I propose testing the hypothesis that department administration involves generic skills more than it does subject matter knowledge. A successful chair in one department knows the campus culture, rules and procedures, and has (or should have) people skills. When I headed a nationally-ranked Department of Art, a field in which I had no professional training, I was responsible for all teaching and budget issues. In writing merit and promotion letters, I looked at exhibition record, published reviews, prizes, awards, fellowships, and commissions. As chair of Environmental Design, I wrote promotion letters for landscape architects. In this field, I focused on the range and significance of their professional work, consultancies, writings, and professional recognition. When I chaired Psychology, I wrote promotion letters for physiological psychologists about whose work I knew little. For them, I reviewed publications, considering such factors as the number of papers, journal stature, and innovativeness of the findings- and yes, I could judge this without expertise in the subject, by relying on assistance from faculty in the subject area who provided written comments during merit review. I could also examine grants, awards, and make citation searches. This was similar to my service on the Personnel Committee of Letters and Science which reviewed faculty in departments ranging from Anthropology to Zoology.

Implementation

I recognize that the outside chair concept is not original. In most cases, it involves a department riven with conflict, and the chair is seen as a caretaker. What is novel here is the suggestion that the outside chair model should be tested and evaluated in healthy departments. I am not suggesting the creation of a new class of non-academic department administrators. The generic chair I envision is an academic, but whose specific discipline or field is less important than administrative experience and personal attributes.

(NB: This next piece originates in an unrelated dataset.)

6.31, 25.17], [-0.49, 10.1, 24.89], [-1.74, 12.48, 25.86], [1.37, 8.37, 26.34], [3.83, 8.2, 6.56], [1.87, 12.14, 6.68], [0.08, 14.27, 7.26], [2.91, 10.21, 7.59], [-0.31, 8.09, 7.6], [0.22, 12.26, 7.68], [-2.97, 6.14, 7.49], [-0.09, 2.03, 7.76], [-1.69, 4.31, 8.78], [-1.37, 7.78, 9.18], [1.13, 12.4, 9.4], [-4.31, 7.96, 8.98], [2.85, 10.18, 10.13], [-0.06, 6.14, 10.51], [2.87, 8.15, 10.5], [-2.85, 4.07, 10.49], [0.11, 10.17, 10.49], [-2.9, 6.1, 10.89], [-1.26, 3.78, 11.77], [4.52, 8.44, 11.77], [1.63, 11.93, 12.13], [1.63, 8.44, 12.13], [0.08, 14.26, 13.0], [3.03, 10.18, 13.36], [0.0, 8.15, 13.39], [-0.0, 12.22, 13.39], [-3.03, 6.11, 13.42], [-0.08, 2.04, 13.78], [-1.63, 4.36, 14.65], [-1.63, 7.85, 14.65], [1.26, 12.51, 15.01], [-4.52, 7.85, 15.01], [2.81, 10.18, 15.88], [-0.14, 6.11, 16.24], [2.89, 8.15, 16.27], [2.89, 12.22, 16.27], [0.14, 10.18, 16.3], [-2.81, 6.11, 16.66], [-1.26, 3.78, 17.53], [4.52, 8.44, 17.53], [1.63, 11.93, 17.89], [1.63, 8.44, 17.89], [0.08, 14.26, 18.76], [3.03, 10.18, 19.12], [0.0, 8.15, 19.15], [-0.0, 12.22, 19.15], [-3.03, 6.11, 19.18], [-0.08, 2.04, 19.54], [-1.63, 4.36, 20.41], [-1.63, 7.85, 20.41], [1.23, 12.44, 20.8], [-4.49, 7.87, 20.71], [2.86, 10.17, 21.61], [-0.1, 6.1, 21.98], [2.94, 8.14, 22.03], [2.83, 12.19, 22.03], [0.05, 10.19, 22.05], [-3.0, 6.06, 22.37], [-1.19, 3.88, 23.18], [4.47, 8.41, 23.42], [1.77, 11.85, 23.78], [1.52, 8.49, 23.53], [0.33, 14.25, 24.67], [3.0, 10.02, 25.11], [0.11, 8.2, 24.81], [-0.01, 12.16, 24.9], [-2.9, 6.13, 24.9], [0.24, 2.12, 25.27], [-1.59, 3.91, 26.25], [-3.81, 8.13, 26.11], [0.57, 1.67, 44.64], [-3.28, 8.68, 44.06], [0.57, 14.33, 43.97], [0.57, 3.84, 43.65], [-3.28, 10.9, 42.86], [-3.28, 8.17, 41.74], [0.57, 15.13, 40.99], [0.57, 4.61, 40.78], [-3.28, 10.37, 40.57], [0.57, 1.06, 39.84], [0.57, 14.64, 38.61], [0.57, 5.33, 37.83], [-3.28, 11.1, 37.66], [-5.21, 8.72, 37.48], [-3.28, 7.55, 36.7], [0.57, 4.84, 35.47], [2.5, 3.67, 34.69], [0.57, 1.29, 34.52], [-3.28, 7.06,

The experiment could be done on a modest scale by recruiting volunteers among successful chairs for a two-year exchange of departments. This would involve minimal paperwork or additional resources. Evaluation could be as informal as written journal notes of the two chairs and deans as participant observers or, if funding were available, to hire a program evaluator to conduct formal interviews with the above parties plus faculty, staff, and students in units, and to prepare a written report for dissemination to a wider audience.

Another way to test the hypothesis would be to recruit several successful chairs to administer departments in unfamiliar fields. In my case, this would have been a department like Nematology. I have never seen a nematode and have no training or job experience that relates to these microscopic worms. If I could successfully administer such a department, it would support the generic chair hypothesis.

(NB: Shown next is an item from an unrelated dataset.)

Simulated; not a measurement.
{"formula": "Sr2ZnPdO5", "space_group": "Cmc2_1", "property": "orbital make-up of the electronic states", "method": {"name": "r²SCAN, with Löwdin's projections of the states", "program": "our DFT code", "known_error": "In our tests on 61 crystals, our DFT code and VASP agreed within 0.05 eV on a centre and 1 point on a share nine times in ten, but another choice of orbitals often changes a share by 10 to 60% of itself, and typically moves a centre by 0.1 eV, or by 0.3 for an early metal's d and 0.7 for a metal's p."}, "notes": ["Our DFT code projects the states on free atoms' orbitals, made orthogonal by Löwdin's method, and our own script averages over energy, so counts and shares are approximate.", "A shell's centre is the mean energy of the middle 80% of its filled states, over all its element's atoms, and its marks are the means around their 10% and 90% points. Its count includes its share of the bonds, so a formally empty shell has one too.", "What a shell has below the lowest energy that is counted, as in the 2s bands of N, O and F, is left out, so its count can be short.", "In our tests against measurement (in arXiv:1505.05245 and arXiv:2007.11150), r²SCAN put the d states of Zn and Cd 1.6 to 3.2 eV too high.", "Energies are from the valence-band top, and states are counted down to −12 eV, or −17 for Zn 3d. A shell may have gaps between its marks, so its centre is a mean and needn't be a level. Weight in a distant band can pull a mark far out, and the centre too.", "The shares of the highest filled and the lowest empty state are means over any states that are degenerate with them. Those within 0.3 eV can differ, since a flatter band nearby can outweigh that state.", "The rest of the states lies in shells that aren't named, such as most elements' outer s, or in no orbital, as between the atoms. Most metals' empty p shells aren't projected on, so their neighbours' counts and shares take in part of that weight.", "The empty d shell of Sr is projected on for the shares, and not for the counts.", "The d shell of Sr is wide enough to take in part of the neighbours' states, so its weight in the filled states can be too high.", "The remaining notes are on the crystal's structure and ground state.", "The gap of an oxide of Zn, Cd, In or tetravalent Sn in r²SCAN is often half the real one."], "structure": {"cell": {"a": 3.28, "b": 14.184, "c": 10.296}, "sites": [["Sr", "4a", 0, 0.0998, 0], ["Sr", "4a", 0, 0.1297, 0.3717], ["Zn", "4a", 0, 0.4496, 0.2193], ["Pd", "4a", 0, 0.2174, 0.6521], ["O", "4a", 0, 0.0723, 0.6232], ["O", "4a", 0, 0.2745, 0.0289], ["O", "4a", 0, 0.2989, 0.2735], ["O", "4a", 0, 0.358, 0.678], ["O", "4a", 0, 0.4989, 0.3881]], "relaxed_in": "r²SCAN", "starting_structure": "a calculated one from the Alexandria database"}, "values": {"filled_shells": {"Zn 3d": {"electrons_per_atom": 9.9, "centre_eV": -4.84, "lower_mark_eV": -5.7, "upper_mark_eV": -2.5}, "Pd 4d": {"electrons_per_atom": 8.0, "centre_eV": -3.88, "lower_mark_eV": -5.9, "upper_mark_eV": -1.0}, "O 2p": {"electrons_per_atom": 5.1, "centre_eV": -2.4, "lower_mark_eV": -5.4, "upper_mark_eV": -0.6}}, "shares_within_0.3_eV_of_the_valence_band_top_percent": {"O 2p": 74, "Pd 4d": 11, "Zn 3d": 10, "Sr 4d": 2, "the rest": 3}, "shares_within_0.3_eV_of_the_conduction_band_bottom_percent": {"O 2p": 46, "Pd 4d": 42, "Sr 4d": 4, "the rest": 8}, "shares_of_the_highest_filled_state_percent": {"O 2p": 78, "Zn 3d": 12, "Pd 4d": 7, "Sr 4d": 2, "the rest": 2}, "shares_of_the_lowest_empty_state_percent": {"Pd 4d": 44, "O 2p": 40, "Sr 4d": 6, "the rest": 9}}, "ground_state": {"method": "r²SCAN", "program": "our DFT code", "energy_above_hull_meV_per_atom": 63, "magnetic_order": "none"}, "run_times": {"this_property": ["Our DFT code, r²SCAN single point with density of states, 2 runs (18 atoms, 243 k-points, 1,734-point k-mesh for the density of states): 97 s to 1.8 min each on 16 vCPUs (AMD EPYC).", "Of these, the runs added for the analysis of the shells (methods run: r²SCAN) used 28 vCPU-minutes.", "Of these, the runs added for the analysis of the band edges (methods run: r²SCAN) used 26 vCPU-minutes.", "A calculation may also rest on runs that weren't added for it."]}}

Benefits of this Experiment

The higher education community gains information as to the degree the chair role is generic. If the hypothesis is supported, it will expand the pool of available chair candidates on a given campus.

Generic chairs represent a pool that could be tapped during emergencies. The presence of experienced chairs is critical in difficult budget times, as the chair is the bridge between department stakeholders and the administration. Their presence would enhance institutional memory, as an experienced department head will remember previous budget cuts and class cancellations. When a chair has witnessed previous crises with serious but not fatal outcomes, there is less likelihood of a "sky is falling" mentality.

Being able to administer another department could reduce burnout of competent chairs. The romance disappears after heading a unit for several years. It is time to move on, hopefully without wasting years of hard-earned experience. I believe there are chairs of History or Biochemistry who would enjoy chairing an English or Art Department. Although the problems will be familiar, at least the names and faces will have changed.

It will reduce parochialism and aim toward universality of knowledge, which are important considerations in a rapidly changing economy and technology. Imagine the intellectual implications of a physicist heading a History Department or a musicologist as chair of Economics. Such exchanges would be excellent training for higher administrative office.